You will stumble, not walk, away from this book feeling a deeper understanding of the inner workings of housing and community revitalization in the context of mid 20th century U.S. cities.
The enigma of Ed Logue’s moral battle against the powers that be at times frame him as shallow and mis-understanding. However, at his peak he commanded the tumultuously improving helm of the Urban Planning field. His history set on all sides by the under appreciated and wickedly complex predicaments with which he operated to the best that his positions, authorities, and temporal constrictions would allow. Was he a planning messiah set aside from mortal tendency and temptation, no, of course not.
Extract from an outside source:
2.0}, "height_of_its_Hf_above_the_undisturbed_layer's_highest_heavy_atom_Å": -7.7}]}], "rates": {"celsius": [150, 250, 350], "gas_pressure_Pa": 10, "log10_collisions_with_a_site_per_second": [4.1, 4.1, 4.0], "the_whole_molecule": {"vibrations": "estimated", "entropy_of_adsorption_J_per_mol_K_at_250_C_and_1_bar": -215, "desorption": {"log10_rate_constant_per_second": {"r²SCAN+rVV10": ["at once", "at once", "at once"], "rev-vdW-DF2": ["at once", "at once", "at once"], "optB88-vdW": [10.6, 12.3, "at once"]}}, "log10_share_of_sites_taken_if_it_did_not_react": {"r²SCAN+rVV10": [-9.0, -10.2, -11.0], "rev-vdW-DF2": [-9.9, -11.0, -11.6], "optB88-vdW": [-6.5, -8.2, -9.3], "spread": [3.4, 2.8, 2.3]}}, "reactions": [{"equation": "Hf(NMe₂)₄ → C₈H₂₃HfN₄* + H*, by C–H scission", "note": "A constrained structure stands in for its transition state, so its rate is rough. Its final products' energy isn't known.", "vibrations": "estimated", "over_its_transition_state_from_the_bound_molecule": {"log10_prefactor_per_second_at_250_C": 9.9, "arrhenius_activation_energy_eV_at_250_C": {"r²SCAN+rVV10": 4.45, "rev-vdW-DF2": 5.04, "optB88-vdW": 4.84}, "log10_rate_constant_per_second": {"r²SCAN+rVV10": [-43.1, -32.9, -26.1], "rev-vdW-DF2": [-50.1, -38.6, -30.8], "optB88-vdW": [-47.7, -36.7, -29.2], "spread": [7.0, 5.7, 4.7]}}, "log10_chance_that_a_colliding_molecule_reacts_before_it_leaves": {"r²SCAN+rVV10": [-56.2, -47.3, -41.1], "rev-vdW-DF2": [-64.1, -53.7, -46.5], "optB88-vdW": [-58.3, -49.0, -42.6], "spread": [7.9, 6.4, 5.4]}, "log10_rate_per_site_per_second_if_it_were_the_only_reaction": {"r²SCAN+rVV10": [-52.1, -43.2, -37.1], "rev-vdW-DF2": [-60.0, -49.6, -42.5], "optB88-vdW": [-54.2, -44.9, -38.5], "spread": [7.9, 6.4, 5.4]}}, {"equation": "Hf(NMe₂)₄ → Hf(NMe₂)₃* + NMe₂*", "note": "A constrained structure stands in for its transition state, so its rate is rough. Its final products' energy isn't known.", "vibrations": "estimated", "over_its_transition_state_from_the_bound_molecule": {"log10_prefactor_per_second_at_250_C": 9.9, "log10_rate_constant_per_second": {"r²SCAN+rVV10": [-72.1, -56.4, -45.8], "rev-vdW-DF2": [-76.5, -60.0, -48.8], "optB88-vdW": [-73.5, -57.5, -46.7], "spread": [4.4, 3.6, 3.0]}}, "log10_rate_per_site_per_second_if_it_were_the_only_reaction": {"r²SCAN+rVV10": [-81.1, -66.7, -56.8], "rev-vdW-DF2": [-86.4, -70.9, -60.4], "optB88-vdW": [-79.9, -65.7, -56.0], "spread": [6.5, 5.2, 4.4]}}, {"equation": "[C₈H₁₇S]* + Hf(NMe₂)₄ → NMe₂* + [C₈H₁₇S]Hf(NMe₂)₃, where the inhibitor's group is in square brackets", "note": "A constrained structure stands in for its transition state, so its rate is rough. Its final products' energy isn't known.", "vibrations": "estimated", "over_its_transition_state_from_the_bound_molecule": {"log10_prefactor_per_second_at_250_C": 9.9, "log10_rate_constant_per_second": {"r²SCAN+rVV10": [-56.3, -43.7, -35.1], "rev-vdW-DF2": [-63.7, -49.6, -40.1], "optB88-vdW": [-61.9, -48.2, -38.9], "spread": [7.4, 5.9, 5.0]}}, "log10_rate_per_site_per_second_if_it_were_the_only_reaction": {"r²SCAN+rVV10": [-65.4, -53.9, -46.1], "rev-vdW-DF2": [-73.6, -60.6, -51.7], "optB88-vdW": [-68.4, -56.4, -48.2], "spread": [8.2, 6.7, 5.6]}}]}}, "run_times": ["annealing of the layer with the learned potential PET-MAD and D3(BJ), 2 runs (316 to 342 atoms): 611 to 690 s each on 32 vCPUs (AMD EPYC).", "search for the precursor's poses on the layer with the learned potential PET-MAD and D3(BJ), 2 runs (353 to 379 atoms): 912 to 1,186 s each on 32 vCPUs (AMD EPYC, Intel Xeon).", "search for the precursor's reaction in the layer with the learned potential PET-MAD and D3(BJ), 6 runs (353 to 379 atoms): 2,461 to 3,822 s each on 32 vCPUs (AMD EPYC, Intel Xeon).", "r²SCAN+rVV10 relaxation of a molecule in the DFT code, with the learned potential PET-MAD choosing the steps (37 atoms): 169 s on 16 vCPUs (AMD EPYC).", "r²SCAN+rVV10 single point of a molecule in the DFT code, with a search for lower electronic states (37 atoms): 47 s on 16 vCPUs (AMD EPYC).", "r²SCAN+rVV10 relaxation, with the learned potential PET-MAD choosing the steps, 6 runs (316 to 379 atoms): 94 to 797 s each on 32 vCPUs (AMD EPYC, Intel Xeon).", "anneals by molecular dynamics, and relaxations with a learned potential, and not DFT, 2 runs (353 to 379 atoms): 213 to 266 s each on one shared H100.", "r²SCAN+rVV10 single point, with a search for lower electronic states, 10 runs (316 to 379 atoms): 1,063 to 4,260 s each on 32 vCPUs (AMD EPYC, Intel Xeon).", "r²SCAN+rVV10 held relaxation, with the learned potential PET-MAD choosing the steps, 6 runs (353 to 379 atoms): 493 to 1,647 s each on 32 vCPUs (AMD EPYC, Intel Xeon).", "rev-vdW-DF2 single point, with a search for lower electronic states, 8 runs (316 to 379 atoms): 711 to 3,175 s each on 32 vCPUs (AMD EPYC, Intel Xeon).", "optB88-vdW single point, with a search for lower electronic states, 8 runs (316 to 379 atoms): 827 to 2,588 s each on 32 vCPUs (AMD EPYC, Intel Xeon).", "rev-vdW-DF2 single point of a molecule in the DFT code, with a search for lower electronic states (37 atoms): 23 s on 16 vCPUs (AMD EPYC).", "optB88-vdW single point of a molecule in the DFT code, with a search for lower electronic states (37 atoms): 24 s on 16 vCPUs (AMD EPYC).", "rev-vdW-DF2 single point, with a search for lower electronic states, 2 runs (379 atoms): 2,942 to 3,173 s each on 60 vCPUs (Intel Xeon).", "optB88-vdW single point, with a search for lower electronic states, 2 runs (379 atoms): 2,446 to 2,984 s each on 60 vCPUs (Intel Xeon)."]}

However, over the time period he was perhaps the most ethically grounded and motivated planner that wielded the level of influence that would perhaps turn JJs to RMs.
Much can be said of Ed’s admirable transformation from rational advocate to radical participant in the battle for affordable housing in sustainable communities worth living in. If he did or did not live up to his creed of “planning with people” is a point for further discussion. However, it is of no contest that the later projects he championed changed the contexts of substantively participatory Urban Planning approaches in America. Ed Logue was a pivotal fulcrum in the shift from rational and advocacy planning to the grassroots community context based approach that many planners today seek to improve and improvise upon.
If you’ve stuck around this long, you will be much better off experiencing the authorship of Lizabeth Cohen yourself by reading this book.